Thursday, January 25, 2007

Rough Rider for Truth

h/t Glenn Greenwald

Teddy Roosevelt’s thoughts on criticism of the President. ‘Nuff said.

The President is merely the most important among a large number of public servants. He should be supported or opposed exactly to the degree which is warranted by his good conduct or bad conduct, his efficiency or inefficiency in rendering loyal, able, and disinterested service to the Nation as a whole.

Therefore it is absolutely necessary that there should be full liberty to tell the truth about his acts, and this means that it is exactly necessary to blame him when he does wrong as to praise him when he does right. Any other attitude in an American citizen is both base and servile.

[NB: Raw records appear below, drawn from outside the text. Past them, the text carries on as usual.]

DFT results

According to RPA@r2SCAN, HfZrIr3W (space group R3m) (remark: doubtful: the cell and its end members may not have kept one structure) has an energy of mixing from HfZrW4 and HfZrIr4 in the F-43m structure of -109.4 meV/atom.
Fe₂CoNi₅ in #47 / GGA-PBE / a-axis length 3.522 Å / b lattice parameter 3.583 Å / c-axis length 7.049 Å / ρ_calc 8.666 g/cm3 / mean nearest-neighbour distance 2.488 Å
Si4Ge3Sn in Pm, +0.75% biaxial strain in the (100) plane / GGA-PBE / a-axis length 6.616 Å / b lattice parameter 4.044 Å / c-axis length 7.035 Å / ρ_calc 3.960 g/cm3 / mean nearest-neighbour distance 2.443 Å / shortest bond length from Sn to its first coordination sphere 2.593 Å
La₇Os₂Ni₂B₉ in #12 / GGA-PBE / a-axis length 12.89 Å / b lattice parameter 5.415 Å / c-axis length 12.19 Å / lattice parameter β (conventional cell) 111.6 °
ordered Sn₀.₂₅Ge₀.₂₅Si₀.₅O₂ in #44, -2% (010) biaxial strain / GGA-PBEsol / a-axis length 6.041 Å / b lattice parameter 6.360 Å / c-axis length 5.633 Å / ρ_calc 5.763 g/cm3 / mean nearest-neighbour distance 1.781 Å / shortest bond length from O to its first coordination sphere 1.719 Å
WS₃ in #130, P = 1.5 GPa / GGA-PBEsol / a-axis length 5.804 Å / c-axis length 10.50 Å / ρ_calc 5.257 g/cm3 / mean nearest-neighbour distance 2.181 Å / shortest bond length from S to its first coordination sphere 2.115 Å / longest S–X distance (X = first-shell neighbor) 2.320 Å
V7Cu3B2C6 in P6/mmm / GGA-PBE / a-axis length 7.665 Å / c-axis length 3.187 Å
Tl2Ga2SeTe3 in Fmm2 / GGA-PBEsol / a-axis length 6.660 Å / b lattice parameter 11.61 Å / c-axis length 11.76 Å / ρ_calc 7.380 g/cm3 / mean nearest-neighbour distance 2.749 Å / shortest bond length from Se to its first coordination sphere 2.457 Å
ordered Sn₀.₅Si₂.₅Ge₂C in #8, +1.6% [100] uniaxial strain / GGA-PBE / a-axis length 16.62 Å / b lattice parameter 3.725 Å / c-axis length 7.508 Å / ρ_calc 4.213 g/cm3 / mean nearest-neighbour distance 2.154 Å / shortest bond length from C to its first coordination sphere 1.916 Å
SiO₂ in #180, +1% [0001] uniaxial strain / GGA-PBE / a-axis length 5.086 Å / c-axis length 5.644 Å / ρ_calc 2.367 g/cm3 / mean nearest-neighbour distance 1.624 Å / shortest bond length from O to its first coordination sphere 1.624 Å / longest O–X distance (X = first-shell neighbor) 1.624 Å; vs measured: unstrained SiO2 (β-quartz, P6222): a = 5.02, c = 5.48 Å (single crystal, high-temperature phase, stable above 573 C), density 2.533 g/cm³
Na2TaNbO6 in P4/mmm, -1% biaxial strain in the (001) plane / GGA-PBE / a-axis length 3.936 Å / c-axis length 7.977 Å / ρ_calc 5.588 g/cm3 / mean nearest-neighbour distance 2.135 Å / shortest bond length from Ta to its first coordination sphere 1.968 Å / longest Ta–X distance (X = first-shell neighbor) 2.001 Å
LaOBiS₂, 2D form / GGA-PBE / a-axis length 4.038 Å / mean nearest-neighbour distance 2.530 Å / vertical distance between the top and bottom atoms 11.24 Å / shortest bond length from S to its first coordination sphere 2.504 Å / longest S–X distance (X = first-shell neighbor) 2.882 Å
alpha-Ga₂O₃, P = 3 GPa / GGA-PBEsol / a-axis length 4.978 Å / c-axis length 13.37 Å / ρ_calc 6.510 g/cm3 / mean nearest-neighbour distance 1.921 Å / shortest bond length from O to its first coordination sphere 1.921 Å / longest O–X distance (X = first-shell neighbor) 2.068 Å; vs measured: Ga2O3 (R-3c) at ambient pressure: a = 4.982, c = 13.433 Å (powder); Ga2O3 (α (corundum type), R-3c) at ambient pressure: density 6.4762 g/cm³ (297 K, X-ray density)
Ba₂CaTeO₆ in #225, P = 12 GPa / GGA-PBEsol / a-axis length 8.164 Å / ρ_calc 6.571 g/cm3 / mean nearest-neighbour distance 2.130 Å / shortest bond length from Ca to its first coordination sphere 2.175 Å / longest Ca–X distance (X = first-shell neighbor) 2.175 Å / (V − V0)/V0 -8.076 %; vs measured: Ba2CaTeO6 (cubic double perovskite (elpasolite type), Fm-3m) at ambient pressure: a = 8.354 Å (single crystal, 293 K, single-crystal X-ray diffraction); Ba2CaTeO6 (perovskite-type, Fm-3m) at ambient pressure: density 6.04 g/cm³ (X-ray density)
BaSnZr₂O₆ in #25, -0.5% (001) biaxial strain / r2SCAN meta-GGA / a-axis length 4.150 Å / b lattice parameter 8.314 Å / c-axis length 4.260 Å / ρ_calc 6.037 g/cm3 / mean nearest-neighbour distance 2.148 Å / shortest bond length from O to its first coordination sphere 1.981 Å
Sr₂ZrSnO₆ in #123 / GGA-PBEsol / a-axis length 5.781 Å / c-axis length 4.118 Å / ρ_calc 5.806 g/cm3 / mean nearest-neighbour distance 2.212 Å
cubic CaVO₃ in #221, P = 12 GPa / GGA-PBE / a-axis length 3.733 Å / ρ_calc 4.438 g/cm3 / mean nearest-neighbour distance 2.021 Å; vs measured: CaVO3 (cubic perovskite, Pm-3m) at ambient pressure: a = 3.76 Å; CaVO3 (perovskite type, Pnma) at ambient pressure: density 4.291 g/cm³ (X-ray cell volume)
NaSbBr₂Cl₂ in #6, +2% (100) biaxial strain / PBE+D3(BJ) / a-axis length 6.472 Å / b lattice parameter 4.141 Å / c-axis length 7.300 Å / ρ_calc 3.445 g/cm3 / mean nearest-neighbour distance 2.737 Å / shortest bond length from Cl to its first coordination sphere 2.646 Å
TiTaNbCo₉ in #99, +1.6% (001) biaxial strain / GGA-PBEsol / a-axis length 3.625 Å / c-axis length 10.51 Å / ρ_calc 10.25 g/cm3 / mean nearest-neighbour distance 2.509 Å / shortest bond length from Nb to its first coordination sphere 2.524 Å / longest Nb–X distance (X = first-shell neighbor) 2.563 Å
BaZn2 in Imma, -3% biaxial strain in the (001) plane / GGA-PBE / a-axis length 4.421 Å / b lattice parameter 7.534 Å / c-axis length 10.16 Å / ρ_calc 5.263 g/cm3 / mean nearest-neighbour distance 2.872 Å / shortest bond length from Ba to its first coordination sphere 3.552 Å
Mg₂ZnO₃ in #164, +1% [0001] uniaxial strain / GGA-PBE / a-axis length 3.022 Å / c-axis length 7.469 Å / ρ_calc 4.553 g/cm3 / mean nearest-neighbour distance 2.132 Å / shortest bond length from Mg to its first coordination sphere 2.120 Å / longest Mg–X distance (X = first-shell neighbor) 2.138 Å
aphthitalite (K₁.₅Na₀.₅SO₄), P = 7.5 GPa / GGA-PBEsol / a-axis length 5.392 Å / c-axis length 6.973 Å / ρ_calc 3.143 g/cm3 / mean nearest-neighbour distance 1.758 Å / shortest bond length from K to its first coordination sphere 2.463 Å / longest K–X distance (X = first-shell neighbor) 2.695 Å; vs measured: K1.5Na0.5SO4 (aphthitalite, P-3m1) at ambient pressure: a = 5.66, c = 7.3 Å; K1.5Na0.5SO4 (glaserite (aphthitalite), P-3m1) at ambient pressure: density 2.7 g/cm³
AlGaCO in R3m, at 20 GPa / GGA-PBEsol / a-axis length 3.166 Å / c-axis length 14.60 Å / ρ_calc 4.902 g/cm3 / mean nearest-neighbour distance 1.876 Å / shortest bond length from C to its first coordination sphere 1.866 Å / longest C–X distance (X = first-shell neighbor) 1.869 Å
D023 HfAl₃, +2% [001] uniaxial strain / GGA-PBEsol / a-axis length 3.953 Å / c-axis length 17.40 Å / ρ_calc 6.336 g/cm3 / mean nearest-neighbour distance 2.796 Å / shortest bond length from Hf to its first coordination sphere 2.796 Å / longest Hf–X distance (X = first-shell neighbor) 3.005 Å; vs measured: unstrained HfAl3 (I4/mmm): a = 3.988, c = 17.14 Å (powder X-ray diffraction), density 6.31 g/cm³ (X-ray)
A-site-ordered spinel CuGaCr₄S₈, -1% [111] uniaxial strain / GGA-PBE / a-axis length 9.958 Å / ρ_calc 4.021 g/cm3 / mean nearest-neighbour distance 2.329 Å / shortest bond length from Cr to its first coordination sphere 2.367 Å / longest Cr–X distance (X = first-shell neighbor) 2.440 Å; vs measured: unstrained CuGaCr4S8 (A-site-ordered spinel (breathing pyrochlore), F-43m): a = 9.92 Å (300 K, synchrotron powder XRD)
TiSnS₄ in #164 / PBE+D3(BJ) / a-axis length 3.531 Å / c-axis length 11.32 Å / ρ_calc 4.005 g/cm3 / mean nearest-neighbour distance 2.497 Å / shortest bond length from Ti to its first coordination sphere 2.450 Å / longest Ti–X distance (X = first-shell neighbor) 2.450 Å
wurtzite CdS in #186, +0.75% (0001) biaxial strain / GGA-PBE / a-axis length 4.235 Å / c-axis length 6.793 Å / ρ_calc 4.547 g/cm3 / mean nearest-neighbour distance 2.578 Å / shortest bond length from S to its first coordination sphere 2.578 Å / longest S–X distance (X = first-shell neighbor) 2.580 Å; vs measured: unstrained CdS (P63mc): a = 4.14 Å; unstrained CdS (greenockite, hexagonal, P63mc): density 4.82 g/cm³
NaNbO3 in R3c / GGA-PBEsol / a-axis length 5.489 Å / c-axis length 13.70 Å / ρ_calc 4.567 g/cm3 / mean nearest-neighbour distance 1.998 Å; vs measured: a = 5.486, c = 13.73 Å (84 K, diffraction); NaNbO3 (Pbcm): density 4.57 g/cm³ (theoretical (X-ray) density)
cubic CaTiO₃ in #221, P = 4 GPa / r2SCAN meta-GGA / a-axis length 3.833 Å / ρ_calc 4.008 g/cm3 / mean nearest-neighbour distance 2.075 Å / shortest bond length from Ti to its first coordination sphere 1.917 Å / longest Ti–X distance (X = first-shell neighbor) 1.917 Å / (V − V0)/V0 -1.956 %; vs measured: CaTiO3 (cubic perovskite, Pm-3m) at ambient pressure: a = 3.897 Å; CaTiO3 (perovskite, Pnma) at ambient pressure: density 4.01 g/cm³ (specific gravity)
AlCu in #187, +0.8% (0001) biaxial strain / DFT-LDA / a-axis length 2.753 Å / c-axis length 3.968 Å / ρ_calc 5.773 g/cm3 / mean nearest-neighbour distance 2.542 Å / shortest bond length from Al to its first coordination sphere 2.542 Å / longest Al–X distance (X = first-shell neighbor) 2.753 Å; vs measured: unstrained AlCu (η, C2/m): density 5.31 g/cm³
BaSb₂Cr₂O₈ in #148 / PBE+U / a-axis length 5.348 Å / c-axis length 23.20 Å
NaW7 in P-4m2 / GGA-PBE / a-axis length 5.074 Å / c-axis length 5.141 Å / ρ_calc 16.43 g/cm3 / mean nearest-neighbour distance 2.618 Å / shortest bond length from Na to its first coordination sphere 2.570 Å / longest Na–X distance (X = first-shell neighbor) 3.123 Å
AuSbSSe in Amm2, at 0.5 GPa / GGA-PBEsol / a-axis length 3.807 Å / b lattice parameter 3.779 Å / c-axis length 11.72 Å / ρ_calc 8.462 g/cm3 / mean nearest-neighbour distance 2.634 Å / shortest bond length from Au to its first coordination sphere 2.499 Å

To announce that there must be no criticism of the President, or that we are to stand by the President, right or wrong, is not only unpatriotic and servile, but is morally treasonable to the American public. Nothing but the truth should be spoken about him or any one else. But it is even more important to tell the truth, pleasant or unpleasant, about him than about any one else.

4 Swings of the bat:

Dad29 said...

That's the long way of saying what I have posted at the top of my blog--the quote from Mark Twain.

Other Side said...

Well, come on ... Twain was a writer. Roosevelt was a politician.

Good for you, though. See, we're really not all that different ... lol.

Dad29 said...

I'll reserve judgment on our degree of difference until after your father and I have met for cocktails--which YOU will buy.

Other Side said...

Well, give him a call. He lives in Monona, last name is Rock. I'd suggest using a name other than dad29. He'll hang up.